Jury told to remember accused not murder victim on trial

Counsel tells jurors Roy Webster waited four days before revealing part in woman’s death

Roy Webster of Ashbree, Ashford, Co Wicklow, has pleaded not guilty  to murder but guilty to the manslaughter of Anne Shortall on April 3rd, 2015. Photograph: Cyril Byrne

Roy Webster of Ashbree, Ashford, Co Wicklow, has pleaded not guilty to murder but guilty to the manslaughter of Anne Shortall on April 3rd, 2015. Photograph: Cyril Byrne

 

The jury in the case of a married man who has admitted to killing a woman he had an affair with has been told to remember it is the accused rather than the victim who is on trial.

Roy Webster (40), of Ashbree, Ashford, Co Wicklow, has pleaded not guilty at the Central Criminal Court to murder but guilty to the manslaughter of Anne Shortall (47) on April 3rd, 2015, at The Murrough, Co Wicklow. His plea was not accepted by the State.

In his closing statement, senior counsel Paul Greene, prosecuting, told the jury of seven women and four men that Mr Webster waited for four days to reveal his part in her death.

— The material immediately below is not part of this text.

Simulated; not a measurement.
{"material": "amorphous CaZrO₃ on Ge", "family": "amorphous insulators on silicon, germanium and other cubic channels", "design": {"channel": "Ge", "host": "Ca", "guest": "Zr", "share": 0.5, "nitrogen": 0}, "what": "one cell of amorphous CaZrO₃", "formula": "Ca21Zr21O63", "method": "Quenched from the melt with the learned potential PET-MAD, which also gave the vibrations, and relaxed with its cell in r²SCAN (our DFT code). The gap with vibrations is from one snapshot, so its difference from the gap at rest is noisy. A gap is at Γ. It passes over one filled level for every 20 anions, and up to as many empty ones that are spread over fewer than ten atoms. The optical permittivity is from r²SCAN in VASP.", "check_against_measurements": {"summary": "This method failed its check, against internal photoemission from one group on 12 channels and photoemission from seven groups on silicon. Between channels, a change in the insulator's conduction edge over the channel's valence edge was 0.68 eV off (root mean square), where 0.5 was allowed and predicting no change gives 0.70. A change of insulator was 0.69 eV off for electrons, against 0.64, and 0.87 for holes, against 0.92. Without silica, both were about twice as far off as predicting no change. Against internal photoemission, the conduction edges of insulators other than silica lay 0.5 eV too low on silicon, on average, and 0.5 eV too high on germanium. Barriers for holes were 0.7 eV too high on average, and Al₂O₃'s and HfO₂'s on silicon 0.9 to 2.3 eV too high. Nine of the alloy channels weren't compared, SiGe among them. The channel's gap, which the barrier for electrons subtracts, is unchecked, as are the density, the permittivity and the bonds.", "properties": {}}, "caveats": ["By our own rule, a cell is partly crystallised if its cations' strongest Bragg peak is over half a perfect crystal's. Glassy ones have 0.15 to 0.4 of it, and some lie between.", "The hybrid's gaps of these glasses can miss those of real films by about 2 eV either way. Silica's is 9.9 eV against a measured 8.9 (Afanas'ev and Stesmans, 2000)."], "quench_ps": 13.8, "partly_crystallised": false, "density_g_cm3": 4.088, "optical_permittivity_zz": 3.633, "gap_ev": {"r2scan": 4.324, "hse06": 5.333, "dielectric_dependent_pbe0": 6.303, "dielectric_dependent_pbe0_with_vibrations": 5.933}, "cations": {"Ca": {"anions_around": 5.762, "median_bond_angstrom": 2.356}, "Zr": {"anions_around": 5.952, "median_bond_angstrom": 2.117}}, "largest_force_left_ev_angstrom": 0.025, "structure_from_learned_potential": {"lattice_angstrom": [[11.657, 0.0, 0.0], [0.0, 11.657, 0.0], [0.0, 0.0, 11.657]], "sites_fractional": [["O", 0.4496, 0.4349, 0.0077], ["O", 0.0024, 0.668, 0.6635], ["O", 0.4404, 0.2162, 0.7259], ["O", 0.735, 0.6541, 0.6478], ["O", 0.6373, 0.4363, 0.6069], ["O", 0.3227, 0.0102, 0.5094], ["Zr", 0.0144, 0.2104, 0.1484], ["Zr", 0.5744, 0.7463, 0.4287], ["Zr", 0.7246, 0.9807, 0.2685], ["O", 0.6268, 0.919, 0.4423], ["Ca", 0.668, 0.5468, 0.2458], ["O", 0.547, 0.9543, 0.2293], ["O", 0.3692, 0.8771, 0.6918], ["Zr", 0.1291, 0.0849, 0.5819], ["Zr", 0.0904, 0.6309, 0.4867], ["O", 0.9249, 0.5913, 0.1982], ["Ca", 0.3423, 0.7477, 0.2566], ["Zr", 0.4512, 0.2856, 0.9087], ["O", 0.1691, 0.4611, 0.7273], ["O", 0.0536, 0.058, 0.054], ["Ca", 0.3401, 0.5151, 0.5027], ["Ca", 0.689, 0.8717, 0.7905], ["Ca", 0.0165, 0.434, 0.3005], ["O", 0.2805, 0.9772, 0.9688], ["O", 0.0369, 0.0105, 0.7354], ["O", 0.1065, 0.0879, 0.4093], ["Ca", 0.7204, 0.2699, 0.2537], ["O", 0.7173, 0.1191, 0.3897], ["O", 0.287, 0.6728, 0.843], ["O", 0.3839, 0.1217, 0.2822], ["Ca", 0.3959, 0.8397, 0.8842], ["O", 0.5286, 0.6816, 0.2808], ["O", 0.1668, 0.4957, 0.415], ["O", 0.577, 0.9906, 0.685], ["Zr", 0.8922, 0.0981, 0.7425], ["O", 0.2211, 0.6646, 0.609], ["Ca", 0.8952, 0.8801, 0.9919], ["O", 0.0058, 0.5673, 0.8795], ["O", 0.9797, 0.7503, 0.4243], ["Ca", 0.1561, 0.1002, 0.8719], ["O", 0.142, 0.2838, 0.2188], ["O", 0.2114, 0.7342, 0.3999], ["O", 0.9493, 0.5116, 0.469], ["Zr", 0.6744, 0.0588, 0.5552], ["Ca", 0.5865, 0.7825, 0.0956], ["Ca", 0.8575, 0.4778, 0.0447], ["Ca", 0.1099, 0.3892, 0.9177], ["O", 0.7644, 0.4981, 0.8673], ["O", 0.7674, 0.8325, 0.1725], ["O", 0.7591, 0.095, 0.1499], ["Zr", 0.4577, 0.0137, 0.3804], ["O", 0.1967, 0.2584, 0.5546], ["Ca", 0.54, 0.5784, 0.6982], ["Zr", 0.8889, 0.7527, 0.2741], ["O", 0.5725, 0.9062, 0.9471], ["O", 0.7277, 0.4258, 0.3823], ["O", 0.0852, 0.8084, 0.9563], ["O", 0.8327, 0.7585, 0.8549], ["O", 0.8124, 0.983, 0.6287], ["O", 0.7392, 0.6695, 0.3945], ["O", 0.5164, 0.619, 0.886], ["O", 0.0941, 0.2558, 0.7699], ["Zr", 0.3542, 0.5875, 0.978], ["Ca", 0.1045, 0.9018, 0.3496], ["O", 0.6905, 0.3985, 0.1054], ["O", 0.8461, 0.2456, 0.822], ["O", 0.8585, 0.4515, 0.6637], ["O", 0.5003, 0.1643, 0.0044], ["Zr", 0.7415, 0.3511, 0.7453], ["O", 0.252, 0.9113, 0.2079], ["Ca", 0.0609, 0.651, 0.0585], ["Zr", 0.5162, 0.3114, 0.5786], ["O", 0.3851, 0.7268, 0.067], ["Zr", 0.2622, 0.2961, 0.7116], ["O", 0.4151, 0.8425, 0.4112], ["O", 0.6917, 0.2152, 0.6364], ["O", 0.2567, 0.1048, 0.7111], ["Zr", 0.4137, 0.0457, 0.6573], ["Zr", 0.1544, 0.9163, 0.0685], ["O", 0.684, 0.6206, 0.0686], ["O", 0.0219, 0.8147, 0.1781], ["Ca", 0.407, 0.0338, 0.1113], ["O", 0.9795, 0.334, 0.0444], ["Zr", 0.1427, 0.6215, 0.7688], ["O", 0.5066, 0.1271, 0.5165], ["O", 0.88, 0.9366, 0.3419], ["O", 0.2027, 0.5298, 0.0264], ["O", 0.4304, 0.3515, 0.4434], ["O", 0.1342, 0.8998, 0.5538], ["Ca", 0.6699, 0.0777, 0.9794], ["Ca", 0.0217, 0.356, 0.6143], ["Zr", 0.6169, 0.4992, 0.9728], ["Ca", 0.2599, 0.2417, 0.3664], ["O", 0.966, 0.1677, 0.5857], ["Ca", 0.9162, 0.1218, 0.4088], ["Zr", 0.7792, 0.5249, 0.5077], ["O", 0.5957, 0.3601, 0.8434], ["O", 0.4755, 0.6622, 0.5377], ["O", 0.9135, 0.2614, 0.2769], ["Zr", 0.8584, 0.6171, 0.7718], ["Ca", 0.953, 0.8492, 0.6049], ["O", 0.3986, 0.4199, 0.6643], ["Zr", 0.2923, 0.8214, 0.5433], ["O", 0.2804, 0.2828, 0.892], ["O", 0.8129, 0.0066, 0.8695]]}, "structure_after_r2scan": {"lattice_angstrom": [[11.802, -0.204, 0.34], [-0.204, 11.55, -0.341], [0.34, -0.341, 11.242]], "sites_fractional": [["O", 0.4439, 0.4296, 0.0315], ["O", 0.0177, 0.6665, 0.6699], ["O", 0.4419, 0.2338, 0.7297], ["O", 0.7858, 0.6804, 0.636], ["O", 0.6375, 0.4699, 0.6245], ["O", 0.319, 0.0218, 0.5098], ["Zr", 0.0017, 0.1898, 0.1163], ["Zr", 0.5647, 0.7493, 0.4282], ["Zr", 0.7323, 0.9821, 0.2652], ["O", 0.6284, 0.9262, 0.4384], ["Ca", 0.601, 0.491, 0.2676], ["O", 0.5587, 0.9483, 0.2224], ["O", 0.3518, 0.9007, 0.6967], ["Zr", 0.136, 0.0832, 0.5856], ["Zr", 0.0849, 0.636, 0.4867], ["O", 0.9221, 0.5899, 0.201], ["Ca", 0.3376, 0.7487, 0.2536], ["Zr", 0.4414, 0.2803, 0.9119], ["O", 0.1546, 0.4422, 0.7281], ["O", 0.0493, 0.0156, 0.0457], ["Ca", 0.3519, 0.5294, 0.459], ["Ca", 0.6839, 0.9021, 0.8023], ["Ca", 0.0326, 0.4337, 0.2675], ["O", 0.2858, 0.97, 0.9634], ["O", 0.0442, 0.0125, 0.7393], ["O", 0.103, 0.0767, 0.4098], ["Ca", 0.7679, 0.2735, 0.2641], ["O", 0.73, 0.1263, 0.3863], ["O", 0.3184, 0.6033, 0.8225], ["O", 0.3881, 0.1086, 0.2671], ["Ca", 0.3821, 0.818, 0.8709], ["O", 0.4838, 0.6426, 0.3128], ["O", 0.1605, 0.4879, 0.425], ["O", 0.5702, 0.0108, 0.6888], ["Zr", 0.9156, 0.1233, 0.7815], ["O", 0.2278, 0.6713, 0.6123], ["Ca", 0.8797, 0.9142, 0.0134], ["O", 0.0005, 0.563, 0.8835], ["O", 0.9693, 0.7453, 0.4241], ["Ca", 0.1707, 0.0948, 0.8875], ["O", 0.1548, 0.229, 0.1493], ["O", 0.2063, 0.7283, 0.3948], ["O", 0.9431, 0.5123, 0.4477], ["Zr", 0.6788, 0.0686, 0.559], ["Ca", 0.5887, 0.7668, 0.0771], ["Ca", 0.8411, 0.4811, 0.0531], ["Ca", 0.0978, 0.3811, 0.9327], ["O", 0.7571, 0.5141, 0.8717], ["O", 0.7642, 0.8269, 0.1648], ["O", 0.8025, 0.0946, 0.1431], ["Zr", 0.4607, 0.0192, 0.3734], ["O", 0.2074, 0.2613, 0.5416], ["Ca", 0.4962, 0.5751, 0.7144], ["Zr", 0.8704, 0.7434, 0.2754], ["O", 0.5467, 0.8853, 0.9413], ["O", 0.7, 0.4061, 0.4094], ["O", 0.1566, 0.7515, 0.9224], ["O", 0.842, 0.7815, 0.8566], ["O", 0.8178, 0.0127, 0.6282], ["O", 0.7228, 0.6648, 0.388], ["O", 0.5263, 0.6129, 0.9101], ["O", 0.0161, 0.1973, 0.9143], ["Zr", 0.3465, 0.5671, 0.9906], ["Ca", 0.0911, 0.8903, 0.3437], ["O", 0.6893, 0.3623, 0.1042], ["O", 0.8162, 0.2642, 0.8336], ["O", 0.863, 0.4605, 0.6574], ["O", 0.5037, 0.1577, 0.9886], ["Zr", 0.7357, 0.3654, 0.7371], ["O", 0.24, 0.9004, 0.2037], ["Ca", 0.055, 0.6411, 0.0599], ["Zr", 0.5556, 0.3387, 0.5187], ["O", 0.3757, 0.7222, 0.0623], ["Zr", 0.2832, 0.3201, 0.69], ["O", 0.4139, 0.8475, 0.4099], ["O", 0.6906, 0.2436, 0.6086], ["O", 0.2516, 0.1343, 0.7123], ["Zr", 0.4128, 0.0671, 0.6583], ["Zr", 0.1604, 0.89, 0.0576], ["O", 0.6701, 0.5954, 0.1102], ["O", 0.0129, 0.8073, 0.1595], ["Ca", 0.4341, 0.0093, 0.0836], ["O", 0.9656, 0.3578, 0.0895], ["Zr", 0.151, 0.6225, 0.7777], ["O", 0.5108, 0.1431, 0.5061], ["O", 0.874, 0.9315, 0.3413], ["O", 0.1945, 0.521, 0.0594], ["O", 0.4741, 0.387, 0.3859], ["O", 0.128, 0.8962, 0.5522], ["Ca", 0.7002, 0.1847, 0.9851], ["Ca", 0.0372, 0.3763, 0.5719], ["Zr", 0.61, 0.4926, 0.9837], ["Ca", 0.2323, 0.2024, 0.3262], ["O", 0.99, 0.1892, 0.6159], ["Ca", 0.9216, 0.1179, 0.4314], ["Zr", 0.7834, 0.5424, 0.5114], ["O", 0.5948, 0.3499, 0.8577], ["O", 0.4856, 0.688, 0.5646], ["O", 0.9525, 0.2492, 0.2943], ["Zr", 0.8677, 0.6261, 0.7805], ["Ca", 0.9385, 0.8509, 0.6261], ["O", 0.4082, 0.4214, 0.6143], ["Zr", 0.2842, 0.8319, 0.5464], ["O", 0.274, 0.3093, 0.8798], ["O", 0.8038, 0.0333, 0.8855]]}, "run_times": ["r²SCAN and HSE06 on the channel's crystal in our DFT code (8 atoms): 44 s on 16 vCPUs (Intel Xeon).", "melt, quench and vibrations of the glass with PET-MAD, 6 runs (105 atoms): 1,659 to 1,747 s each on 4 vCPUs (AMD EPYC).", "r²SCAN relaxation of the glass in our DFT code, 6 runs (105 atoms): 138 to 1,186 s each on 16 vCPUs (AMD EPYC, Intel Xeon).", "levels of the glass in our DFT code, once with HSE06 and twice with dielectric-dependent PBE0, 6 runs (105 atoms): 215 to 471 s each on 16 vCPUs (AMD EPYC, Intel Xeon).", "melt and quench of the insulator on the channel with PET-MAD, 10 runs (229 atoms): 800 to 1,301 s each on 16 vCPUs (AMD EPYC, Intel Xeon).", "r²SCAN relaxation of the stack in our DFT code, 10 runs (229 atoms): 224 to 701 s each on 16 vCPUs (AMD EPYC, Intel Xeon)."]}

When he did do so, Mr Greene said there was a “degree of self-pity”, with Mr Webster talking about all the things he had worked so hard for.

“It is a mistake that is after ruining so many lives, but she had me up against a wall,” he told them.

He pointed out that over the previous four days, Mr Webster had lied to Ms Shortall’s daughters when they asked him if he could help find their mother. He then lied to gardaí repeatedly, before confessing when his wife confronted him.

Mr Greene said a lot had come out about the background of Ms Shortall and that, at times, it may have been hard to tell who was on trial.

The jury had heard that Ms Shortall had rent arrears and electricity bills totalling thousands of euro and that she sought some £6,500 for an abortion from Mr Webster. If he did not pay, she said she would tell Mr Webster’s wife about their sexual encounter, which led to the accused attacking her with a hammer. A pathology report later showed she was not pregnant.

Mr Greene described Ms Shortall as a “nocturnal creature of habit” who had not covered herself in glory. However, it was Mr Webster who was on trial for murder and it was the jury’s job to decide if it was his intention to kill her.

Intention to kill

Counsel told the jury that an intention to kill can be formed “immediately” and that they should presume that Mr Webster intended the “natural and probable consequences” of his actions when he hit Ms Shortall on the head nine times with a hammer.

He said the defence could claim that Mr Webster lost control to the point where he was no longer master of his own mind, and that in such circumstances a verdict of not guilty of murder but guilty of manslaughter can be brought.

In assessing this, he said, they should consider Mr Webster’s actions in the aftermath of beating Ms Shortall to death.

Mr Webster went home and was “completely normal,” according to the evidence of his wife’s friend Carmel Phibbs. With the body in his van less than 100m away, covered in blood and tied up with duct tape, he had a drink with his wife, watched TV and fell asleep.

Mr Greene said the accused only began to claim he had lost control after he was arrested. He reminded the jury of evidence from State Pathologist Prof Marie Cassidy, who said that the tape around her head may have caused Ms Shortall to die from asphyxia, if she was not already dead.

Rather than being out of his mind, Mr Webster had the presence of mind to wash the blood from his hands and wipe the bloody hammer.

While he accepted that Mr Webster’s remorse was real, Mr Greene said that did not excuse his guilt.

Senior counsel Brendan Grehan, defending, will make his closing statement on Tuesday, before Justice McCarthy begins his charge to the jury.